The French national statistics bureau Insee published data showing that in April, French inflation was supercharged by a surge in energy prices.
On an annual basis, consumer prices rose by 5.9% in April, up from 5.7% in March, according to the new data. Energy price growth jumped to 6.8% last month, following a 4.9% jump in March, mostly off the back of rising fuel costs.
At the same time however, the increases in gas prices eased, from 35.6% in March to 22.9% year over year in April.
Food prices increased 15% year over year in April, just below the March level of 15.9%. The decrease was due to the seasonal decline in the prices of fresh goods. Despite the slower pace of inflation however, Insee economists noted that the higher food costs have had a more significant impact on overall inflation than the increasing energy prices.

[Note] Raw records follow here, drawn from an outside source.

According to unimolecular rate theory on ωB97M(2)//PBE0-D3(BJ), gaseous cyclo[C(CH3)CH2CH2CHCHCH] (10 Pa in N₂ carrier gas at 100 Pa) (remark: the same calculation in ωB97M-V missed its lab check on main-group rates; faster routes may be missing) has a log k upper limit (base 10, k in s⁻¹) for total one-step unimolecular decomposition at 100 °C of -27.6, a log k upper limit (base 10, k in s⁻¹) for total one-step unimolecular decomposition at 200 °C of -18.2, a log k upper limit (base 10, k in s⁻¹) for total one-step unimolecular decomposition at 300 °C of -12.1, a log k upper limit (base 10, k in s⁻¹) for total one-step unimolecular decomposition at 400 °C of -7.7 and a temperature giving an upper bound of 0.01 s⁻¹ on the total first-order rate constant for one-step unimolecular decomposition of 600 °C.
At the GGA-PBEsol level, the band of the bend of SiH bonded to three C (8 modes per cell) at the reacting site after the step Si-H* + MoO2Cl2 → Si-MoO2Cl* + HCl on 4H-SiC(0001) with each surface Si atom singly terminated by hydrogen (lateral cell size 1.0 nm²) (remark: not checked against measurements; the product may have lower forms; less sure, as it couples to atoms that were held) shows an infrared intensity per cell for polarization perpendicular to the surface of 0.4 km/mol.
At the r²SCAN+rVV10 level, the reaction Ru(tmm)(CO)3 → Ru(tmm)(CO)2* + CO* (Ru(tmm)(CO)3 = tricarbonyl(trimethylenemethane)ruthenium) at a full inhibitor layer of hexanethiol (bound by HexSH → C6H13S* + ½ H2; 5.7 per nm²) on clean Ru(0001) surface (lateral cell area: 1.57 nm²) (remark: a spectator ligand has slipped on or left its metal; the inhibitors move aside, over an unknown barrier) shows a net Bader charge of the reacting C atom at the TS of 0.41 e.
At the ωB97M-V//ωB97X-D3(BJ) level, gaseous Si(O)HBr (name: bromohydridooxosilicon) shows an E(anion, optimized) − E(anion, neutral geometry) of -1.15 eV.
At the r2SCAN meta-GGA level, an O atom (bonded to 2 In and 1 Ga at 1.83 to 2.18 Å) in a-InGaZnO₄ at a low density of 5.24 g/cm³ (sample 4, generated by quenching, no defect introduced) (remark: such values missed their lab check; a learned potential made the glass) shows an oxygen-17 quadrupolar coupling C_Q of 5.23 MHz and an electric field gradient asymmetry parameter of 0.06.
According to DFT-LDA, wurtzite AlN co-doped with Be (12.5% of cation sites) and Si (12.5% of cation sites) (σ = 0, single SQS configuration, Al₃₆Be₆Si₆N₄₈) (remark: the same calculation in r2SCAN+rVV10 missed its lab check) has an ε_∞,⊥ of 4.54 and an ε_∞ parallel to c of 4.79.
According to r²SCAN on r²SCAN+rVV10 geometries, an unsupported 2-cation-layer (100) slab cleaved from ferroelectric o-HfO₂ (Pca21) (c as the polar axis, uptake of 2 H₂O per surface in a 25 Å² cell) (remark: the same calculation in r2SCAN+rVV10 missed its lab check) has a specific surface energy (mean of both faces, relative to the crystal and free H2O at 0 K) of -0.10 J/m².
At the r²SCAN+rVV10 level, titanium-deficient F-doped rutile TiO₂ (4 O-site F and 1 Ti vacancy in 16 f.u.) (minimum-energy configuration among those examined, symmetry P1, at zero applied stress) (remark: not checked against measurements) shows a theoretical band gap of 2.37 eV.
According to r²SCAN molecular dynamics, one impact of a neutral 50 eV Ar atom on rearranged NH₂/NH-functionalized a-Si₃N₄ surface (incident along the normal, on a line that passes 1.12 Å from N 4.2 Å below the top and 0.41 Å from Si 5.2 Å below the top, slab at 0 K) (remark: one trajectory, not a mean; a learned potential made the glass) has a maximum recoil energy E_r,max of H slab atoms of 1.33 eV.
According to PBEsol ΔSCF on r²SCAN+rVV10 geometries, an F atom (bonded to Nb; accepting an H bond from O; one of 4 alike) of intact adsorbed NbF5 on low-cristobalite SiO₂ (101) facet terminated by single silanols at 4.9/nm² (adsorbate coverage of 0.61 per nm²) (remark: its lab check passed, but had no case like this) has a F 1s binding energy (referenced to the vacuum level of the adsorbate-free surface, calibrated to one measured line) of 691.43 eV.
According to r2SCAN meta-GGA, the Bᵢ defect in tungsten disilicide (WSi₂) (No. 139) (lowest-energy site, B coordinated by 4 Si and 4 W) has a shortest B-Si interatomic distance of 1.99 angstrom, a shortest B-W interatomic distance of 2.48 angstrom and a separation of the boron atom from the closest ideal B-neighboring silicon lattice site of 1.74 angstrom.
According to ωB97X-D3(BJ), gaseous Ni(PH3) (name: (phosphine)nickel) has a nickel–phosphorus distance of 2.003 angstrom.
At the transition-state theory on rev-vdW-DF2//r²SCAN+rVV10 level, tetrakis(dimethylamido)hafnium adsorbed on a full inhibitor layer of bis(dimethylamino)dimethylsilane (bound by SiMe2(NMe2)2 + H* → SiC4H12N* + C2H7N; 2.0 per nm²) on amorphous TiO2 with 4.1 OH per nm² (1.46 nm² cell, gas at 10 Pa) (remark: not checked against measurements; one patch of a glass that a learned potential made; with estimated vibrations) shows a log10 of the equilibrium fractional coverage of the molecular (non-dissociated) precursor state at 250 °C, ignoring its reactions of -8.8.
According to RPBE//rev-vdW-DF2, HF* → F* + H* on F-precovered Mo(110) (7.1 F atoms/nm²) (simulation cell of 1.12 nm² in the surface plane) (remark: any barrier to entering the layer is left out) has a transition-state energy referenced to the vapor-phase reactant of 0.71 eV.
According to ωB97M-V//r²SCAN+rVV10, the reaction Mg(OCH3)2* → Mg vacancy + Mg(OCH3)2(g) at a top Mg atom (originally bonded to 5 Cl) on MgCl2(10-14) (1.56 nm² cell) (remark: not checked against measurements) has an energy to desorb the etch product of 4.69 eV.
At the transition-state theory on r²SCAN+rVV10 level, the reaction Ru(dmbd)(CO)3 → C9H9O3Ru* + H* (by C-H scission; Ru(dmbd)(CO)3 = tricarbonyl(2,3-dimethylbutadiene)ruthenium) on OH-terminated wz-CoO(0001), 5.7 bridge-bonded OH per nm², a model for cobalt's native oxide (lateral cell area 1.40 nm², under 10 Pa of gas) (remark: this method missed its lab check on sticking probabilities; a lower path may exist; with estimated vibrations) shows a lg(A/s⁻¹) for the forward reaction of the adsorbed reactant, T = 250 °C of 11.8 and a log10 of the first-order rate constant for reaction of the adsorbed species, in s⁻¹, at 250 °C of 2.5.
At the r²SCAN molecular dynamics level, one impact of a neutral 15 eV Ar atom on clean W(110) surface (impact along the surface normal, target point offset 0.1 Å from the center of the largest top-layer opening, initial lateral distances 1.57 and 1.73 Å to top W atoms, substrate temperature 0 K, depths referenced to the highest host atom, positive inward) (remark: one trajectory, not a mean) shows a kinetic energy of the substrate at t = 1.3 fs of 0.00 eV, a kinetic energy of the substrate at t = 8.9 fs of 0.00 eV, a kinetic energy of the substrate at t = 16.6 fs of 0.00 eV, a kinetic energy of the substrate at t = 24.5 fs of 0.01 eV, a kinetic energy of the substrate at t = 33 fs of 0.08 eV and a kinetic energy of the substrate at t = 44.5 fs of 1.42 eV.
At the transition-state theory on ωB97M(2)//PBE0-D3(BJ) level, the gas-phase reaction WO(NMe2)4 → W(O)H(NMe2)3 + MeN=CH2 (remark: not checked against measurements) shows a log10 of the high-pressure-limit unimolecular rate constant k∞ in s⁻¹ at 200 °C of -4.9, a log10 of the high-pressure-limit unimolecular rate constant k∞ in s⁻¹ at 300 °C of -1.9 and a log10 of the high-pressure-limit unimolecular rate constant k∞ in s⁻¹ at 400 °C of 0.3.
At the transition-state theory on r²SCAN+rVV10 level, tricarbonyl(trimethylenemethane)ruthenium adsorbed on a full inhibitor layer of 1,2,4-triazole (bound by triazole → C2H2N3* + ½ H2; 5.6 per nm²) on bare TiN(100) slab (lateral cell area: 1.78 nm²) (remark: not checked against measurements; with estimated vibrations) shows an E_a(molecular desorption, 250 °C) in the Arrhenius rate law of 0.54 eV, a log10 of the frequency factor for molecular desorption in s⁻¹ at 250 °C of 17.6, a 150 °C rate constant for desorption as the intact molecule, as log10(k/s⁻¹) of 11.1 and a 250 °C rate constant for desorption as the intact molecule, as log10(k/s⁻¹) of 12.4.
According to r²SCAN+rVV10, a T-phase (P42/nmc) ZrO₂ (001) film with 6 layers of metal ions and vacuum on both sides (indexed with a = 3.6 Å, b = 3.6 Å, c = 5.2 Å, clean slab biaxially strained by -3%) (remark: this method missed its lab check) has a percent change in the distance between cation planes 1 and 2 with respect to the bulk (counting inward from each surface and averaging the two) of 2.0 %, a percent change in the distance between cation planes 2 and 3 with respect to the bulk (counting inward from each surface and averaging the two) of 0.9 % and a percent change in the distance between cation planes 3 and 4 with respect to the bulk (counting inward from each surface and averaging the two) of 0.6 %.
According to HSE06 hybrid DFT, the Rh_Al defect in α-alumina (No. 167) (M_tot = 2 μ_B at q = +2, M_tot = 1 μ_B at q = +1) has a generalised configuration coordinate offset ΔQ between the +2 and +1 charge states of 1.00 amu^½ Å and a peak atomic displacement for the +2/+1 charge-state pair of 0.11 angstrom.
According to PBEsol ΔSCF on r²SCAN+rVV10 geometries, a C atom (in C11H24N3Zr; bonded to H, 2 C and Zr; one of 5 alike) of reacted ZrCp(NMe2)3 (turned into C11H24N3Zr (with H from the slab, on O)) on Si(100)(2×1) with 0.5 ML OH and 0.5 ML H paired on each dimer, with OH confined to one side of the row (adsorbate coverage of 0.85 per nm²) (remark: its lab check passed, but had no case like this; other products may be lower) has a C 1s binding energy (referenced to the vacuum level of the adsorbate-free surface, calibrated to one measured line) of 289.51 eV.
At the scalar-relativistic CCSD(T) level, an isolated pair of neutral As and Mo atoms (lowest electronic state found, classical scattering by the repulsive part of the potential, by centre-of-mass energy) (remark: not checked against measurements; less sure, as one determinant describes the pair poorly) shows a cross section for momentum transfer at an energy of 100 eV of 4.51 Å², a cross section for momentum transfer at an energy of 300 eV of 2.80 Å² and a cross section for momentum transfer at an energy of 1000 eV of 1.49 Å².
According to ωB97M-V//ωB97X-D3(BJ), electron attachment to an isolated Zr(OH)₂ molecule with dissociation into neutral Zr(OH) and the OH⁻ anion (remark: not checked against measurements; a ground state's spin is unsure) has a minimum energy thermochemically required for the reaction at 0 K of 3.62 eV.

Market research firm Elabe has shown that due to inflation, 43% of French consumers have said they have cut back on buying certain foods due to inflation. Among those surveyed, 43% report having cut down on meat, 34% reported buying less fish, and 27% reported giving up on cakes and biscuits. The survey found most French consumers had changed their shopping habits, with 44% choosing cheaper food and buying smaller quantities.

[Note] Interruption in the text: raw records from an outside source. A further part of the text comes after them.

Simulation summary

According to B3LYP-D4/C-PCM, the second transition state in the aqueous oxidation of the Si-Si bond of Si(OH)3-SiH3 (a cluster model of silicon) by H2O2 with F⁻ (3 further explicit waters, etchant at 1 mol/L, its parts already together, multistep oxidation; at this point: Si-O forms, Si-Si breaks, O-O breaks and H transfer) has a Si-Si distance (bond to the leaving group) of 2.472 Å and a magnitude of the imaginary frequency of 443 cm-1.
At the B3LYP-D4/C-PCM level, the second transition state in the aqueous cleavage of the Si-Si bond of Si(OH)3-SiH2OH (a cluster model of silicon) by HF (3 further explicit waters, etchant at 1 mol/L, associative path; at this point: Si-Si breaks) shows a Si-Si distance (bond to the leaving group) of 3.077 Å and a magnitude of the imaginary frequency of 138 cm-1.
According to B3LYP-D4/C-PCM, the second intermediate in the aqueous cleavage of the Si-Si bond of Si(SiH3)2(OH)-SiH3 (a cluster model of silicon) by F⁻ (no further explicit waters, etchant at 1 mol/L, associative path; at this point: with the bond broken and a new group on the center) has a Si-Si distance (bond to the leaving group) of 4.036 Å, a Si-F distance (new bond) of 1.649 Å and an angle between the new bond and the bond to the leaving group of 102 degrees.
According to B3LYP-D4/C-PCM, the intermediate in the aqueous oxidation of the Si-Si bond of SiH(SiH3)F-SiH3 (a cluster model of silicon) by H2O2 (3 further explicit waters, etchant at 1 mol/L, multistep oxidation; at this point: adduct) has a Si-Si distance (bond to the leaving group) of 2.354 Å, a Si-O distance (new bond) of 1.938 Å and an angle between the new bond and the bond to the leaving group of 92 degrees.
At the B3LYP-D4/C-PCM level, the second intermediate in the aqueous cleavage of the Si-Si bond of Si(SiH3)(OH)F-SiH3 (a cluster model of silicon) by OH⁻ (3 further explicit waters, etchant at 1 mol/L, associative path; at this point: with the bond broken and a new group on the center) shows a Si-Si distance (bond to the leaving group) of 4.140 Å.
According to ωB97X-D3(BJ), the reactant complex of the gas-phase oxidative addition Ru(CH3)Cp(CO) + Si2H6 → Ru(SiH3)2(CH3)Cp(CO) (singlet) has a Si-Si distance (bond that the reaction breaks) of 2.33 Å, a Si-Si Mayer bond order (bond that the reaction breaks) of 0.93, a Ru-Si distance (shorter bond that the reaction forms) of 2.37 Å, a Ru-Si Mayer bond order (shorter bond that the reaction forms) of 0.77, a Ru-Si distance (longer bond that the reaction forms) of 3.77 Å and a Ru-Si Mayer bond order (longer bond that the reaction forms) of 0.03.
At the B3LYP-D4/C-PCM level, the second transition state in the aqueous cleavage of the Si-Si bond of Si(SiH3)(PH2)(OH)-SiH3 (a cluster model of silicon with phosphorus) by OH⁻ (3 further explicit waters, etchant at 1 mol/L, associative path; at this point: Si-Si breaks) shows a Si-Si distance (bond to the leaving group) of 3.171 Å and a magnitude of the imaginary frequency of 40 cm-1.
At the B3LYP-D4/C-PCM level, the second transition state in the aqueous cleavage of the Si-Si bond of SiF-Si under the dimer of a nine-atom cage cut from Si(100) and capped with H (a cluster model of silicon) by HF (3 further explicit waters, etchant at 1 mol/L, associative path; at this point: Si-Si breaks and H transfer) shows a Si-Si distance (bond to the leaving group) of 3.530 Å and a magnitude of the imaginary frequency of 52 cm-1.
According to B3LYP-D4/C-PCM, the second transition state in the aqueous cleavage of the Si-Si bond of SiH3-SiH3 (a cluster model of silicon) by NH3 (3 further explicit waters, etchant at 1 mol/L, direct path with no adduct; at this point: 2 H transfers) has a Si-Si distance (bond to the leaving group) of 4.070 Å and a magnitude of the imaginary frequency of 1262 cm-1.
At the ωB97X-D3(BJ) level, the reactant complex of the gas-phase oxidative addition Ru(chd)(CO)2 + Si2H6 → Ru(SiH3)2(chd)(CO)2 (singlet; chd: 1,3-cyclohexadiene) shows a Si-Si distance (bond that the reaction breaks) of 2.33 Å, a Si-Si Mayer bond order (bond that the reaction breaks) of 0.93, a Ru-Si distance (shorter bond that the reaction forms) of 2.43 Å, a Ru-Si Mayer bond order (shorter bond that the reaction forms) of 0.66, a Ru-Si distance (longer bond that the reaction forms) of 3.81 Å and a Ru-Si Mayer bond order (longer bond that the reaction forms) of 0.03.
At the B3LYP-D4/C-PCM level, the second intermediate in the aqueous cleavage of the Si-Si bond of SiH(OSiH3)2-SiH3 (a cluster model of silicon's native oxide) by F⁻ (3 further explicit waters, etchant at 1 mol/L, associative path; at this point: with the bond broken and a new group on the center) shows a Si-Si distance (bond to the leaving group) of 3.759 Å, a Si-F distance (new bond) of 1.617 Å and an angle between the new bond and the bond to the leaving group of 159 degrees.
According to B3LYP-D4/C-PCM, the second transition state in the aqueous cleavage of the Si-Si bond of SiH(OSiH3)2-SiH3 (a cluster model of silicon's native oxide) by OH⁻ (3 further explicit waters, etchant at 1 mol/L, associative path; at this point: Si-Si breaks) has a Si-Si distance (bond to the leaving group) of 2.947 Å and a magnitude of the imaginary frequency of 106 cm-1.
At the B3LYP-D4/C-PCM level, the second intermediate in the aqueous oxidation of the Si-Si bond of SiH2(OH)-SiH2CH3 (a cluster model of carbon-doped silicon) by peracetic acid (3 further explicit waters, etchant at 1 mol/L, multistep oxidation; at this point: adduct) shows a Si-Si distance (bond to the leaving group) of 2.352 Å.
According to B3LYP-D4/C-PCM, the transition state in the aqueous cleavage of the Si-Si bond of SiH3-SiH3 (a cluster model of silicon) by HF with H3O⁺ (3 further explicit waters, etchant at 1 mol/L, its parts already together, direct path with no adduct; at this point: Si-F forms, Si-Si breaks and 3 H transfers) has a Si-Si distance (bond to the leaving group) of 2.821 Å, a magnitude of the imaginary frequency of 85 cm-1, a Si-F distance (forming bond) of 1.729 Å and an angle between the forming bond and the bond to the leaving group of 168 degrees.
According to B3LYP-D4/C-PCM, aqueous SiH2(OH)-SiH2OH (before any attack on the bond shown by the dash) has a Si-Si distance (bond to the leaving group) of 2.352 Å.
According to ωB97X-D3(BJ), the gas-phase conversion of SiH2Cl2 to SiHCl2SiCl3 via silylation by Si2Cl6 with release of SiHCl3 has a Si-Si distance (new bond in the first product) of 2.31 Å, a Si-Si Mayer bond order (new bond in the first product) of 0.90, a Hirshfeld charge on the Si at the reaction site in the first product of 0.25 e, a Si-H distance (new bond in the second product) of 1.47 Å, a Si-H Mayer bond order (new bond in the second product) of 0.94 and a Hirshfeld charge on the Si in the second product of 0.35 e.
At the B3LYP-D4/C-PCM level, the third intermediate in the aqueous cleavage of the Si-Si bond of SiH-Si across the dimer of a nine-atom cage cut from Si(100) and capped with H (a cluster model of silicon) by F⁻ (3 further explicit waters, etchant at 1 mol/L, associative path; at this point: with the bond broken and a new group on the center) shows a Si-Si distance (bond to the leaving group) of 4.577 Å.
According to B3LYP-D4/C-PCM, the second intermediate in the aqueous cleavage of the Si-Si bond of Si(OSiH3)2(SiH3)-SiH3 (a cluster model of silicon under its native oxide) by HF2⁻ (3 further explicit waters, etchant at 1 mol/L, associative path; at this point: with the bond broken and a new group on the center) has a Si-Si distance (bond to the leaving group) of 4.015 Å, a Si-F distance (new bond) of 1.627 Å and an angle between the new bond and the bond to the leaving group of 171 degrees.
According to B3LYP-D4/C-PCM, the second transition state in the aqueous cleavage of the Si-Si bond of Si(OH)3-SiH3 (a cluster model of silicon) by water (1 further explicit water, in pure water, associative path; at this point: Si-Si breaks and H transfer) has a Si-Si distance (bond to the leaving group) of 3.296 Å and a magnitude of the imaginary frequency of 132 cm-1.
According to B3LYP-D4/C-PCM, the first transition state in the aqueous cleavage of the Si-Si bond of Si(SiH3)2(OH)-SiH3 (a cluster model of silicon) by two HF (3 further explicit waters, etchant at 1 mol/L, its parts already together, associative path; at this point: Si-F forms and 3 H transfers) has a Si-Si distance (bond to the leaving group) of 2.408 Å, a magnitude of the imaginary frequency of 135 cm-1, a Si-F distance (forming bond) of 2.065 Å and an angle between the forming bond and the bond to the leaving group of 179 degrees.
According to B3LYP-D4/C-PCM, the first transition state in the aqueous oxidation of the Si-Si bond of SiH2(OH)-Si(GeH3)3 (a cluster model of SiGe) by H2O2 (3 further explicit waters, etchant at 1 mol/L, multistep oxidation; at this point: Si-O forms and 2 H transfers) has a Si-Si distance (bond to the leaving group) of 2.388 Å, a magnitude of the imaginary frequency of 540 cm-1, a Si-O distance (forming bond) of 1.902 Å and an angle between the forming bond and the bond to the leaving group of 92 degrees.
At the B3LYP-D4/C-PCM level, the third transition state in the aqueous cleavage of the Si-Si bond of SiF3-Si(SiH3)3 (a cluster model of silicon) by OH⁻ (3 further explicit waters, etchant at 1 mol/L, associative path; at this point: H transfer) shows a Si-Si distance (bond to the leaving group) of 4.742 Å and a magnitude of the imaginary frequency of 467 cm-1.
According to B3LYP-D4/C-PCM, the second transition state in the aqueous oxidation of the Si-Si bond of SiH(OH)-SiH2 in the ring SiH(OH)(SiH2)4 (a cluster model of amorphous silicon) by peracetic acid (3 further explicit waters, etchant at 1 mol/L, multistep oxidation; at this point: Si-O forms, Si-Si breaks and O-O breaks) has a Si-Si distance (bond to the leaving group) of 2.426 Å and a magnitude of the imaginary frequency of 374 cm-1.
According to B3LYP-D4/C-PCM, the second transition state in the aqueous oxidation of the Si-Si bond of Si(SiH3)(OH)2-SiH3 (a cluster model of silicon) by H2O2 (3 further explicit waters, etchant at 1 mol/L, multistep oxidation; at this point: H transfer) has a Si-Si distance (bond to the leaving group) of 2.370 Å and a magnitude of the imaginary frequency of 335 cm-1.
At the B3LYP-D4/C-PCM level, the intermediate in the aqueous cleavage of the Si-Si bond of Si(SiH3)(OH)2-SiH3 (a cluster model of silicon) by H2F3⁻ (3 further explicit waters, etchant at 1 mol/L, associative path; at this point: adduct) shows a Si-Si distance (bond to the leaving group) of 2.356 Å, a Si-F distance (new bond) of 1.819 Å and an angle between the new bond and the bond to the leaving group of 85 degrees.
At the B3LYP-D4/C-PCM level, the second transition state in the aqueous cleavage of the Si-Si bond of Si(OH)3-SiH2OH (a cluster model of silicon) by F⁻ (3 further explicit waters, etchant at 1 mol/L, associative path; at this point: Si-Si breaks) shows a Si-Si distance (bond to the leaving group) of 3.094 Å and a magnitude of the imaginary frequency of 137 cm-1.
According to B3LYP-D4/C-PCM, the first transition state in the aqueous cleavage of the Si-Si bond of Si(SiH3)(OH)2-SiH3 (a cluster model of silicon) by HF2⁻ with NH4⁺ (3 further explicit waters, etchant at 1 mol/L, its parts already together, associative path; at this point: Si-F forms) has a Si-Si distance (bond to the leaving group) of 2.350 Å, a magnitude of the imaginary frequency of 62 cm-1, a Si-F distance (forming bond) of 2.627 Å and an angle between the forming bond and the bond to the leaving group of 78 degrees.
At the B3LYP-D4/C-PCM level, the second intermediate in the aqueous cleavage of the Si-Si bond of SiH(SiH3)(OH)-SiH3 (a cluster model of silicon) by water (3 further explicit waters, in pure water, associative path; at this point: with the bond broken and a new group on the center) shows a Si-Si distance (bond to the leaving group) of 4.121 Å.
At the ωB97X-D3(BJ) level, the gas-phase silylation SiF4 + SiH4 → SiH3SiF3 + HF shows a Si-Si distance (new bond in the first product) of 2.32 Å, a Si-Si Mayer bond order (new bond in the first product) of 0.94, a Hirshfeld charge on the Si at the reaction site in the first product of 0.49 e, a H-F distance (new bond in the second product) of 0.93 Å and a H-F Mayer bond order (new bond in the second product) of 0.97.
According to B3LYP-D4/C-PCM, the second transition state in the aqueous cleavage of the Si-Si bond of Si(OH)3-SiH3 (a cluster model of silicon) by water (helped by H3PO4) (3 further explicit waters, etchant at 1 mol/L, associative path; at this point: Si-Si breaks and 3 H transfers) has a Si-Si distance (bond to the leaving group) of 3.210 Å and a magnitude of the imaginary frequency of 118 cm-1.
According to B3LYP-D4/C-PCM, the first transition state in the aqueous oxidation of the Si-Si bond of SiH(SiH3)2-SiH3 (a cluster model of silicon) by H2O2 (3 further explicit waters, etchant at 1 mol/L, multistep oxidation; at this point: Si-O forms and 2 H transfers) has a Si-Si distance (bond to the leaving group) of 2.359 Å and a magnitude of the imaginary frequency of 359 cm-1.
At the B3LYP-D4/C-PCM level, the first transition state in the aqueous cleavage of the Si-Si bond of SiH(SiH3)2-SiH3 (a cluster model of silicon) by H2F3⁻ (3 further explicit waters, etchant at 1 mol/L, associative path; at this point: Si-F forms and 3 H transfers) shows a Si-Si distance (bond to the leaving group) of 2.340 Å, a magnitude of the imaginary frequency of 600 cm-1, a Si-F distance (forming bond) of 1.955 Å and an angle between the forming bond and the bond to the leaving group of 89 degrees.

Bruno Le Maire, the French Finance Minister, said in March that he felt inflation would peak in the summer this year, and then begin to ease back. Bank of France Governor Francois Villeroy de Galhau said that inflation across the entire Eurozone remained too high, and it will be the top concern and main priority when formulating monetary policy.
In March, the French government created a so-called “anti-inflation food basket,” made up of about 50 basic items and requested major retailers not hike the prices on any of those staples until June.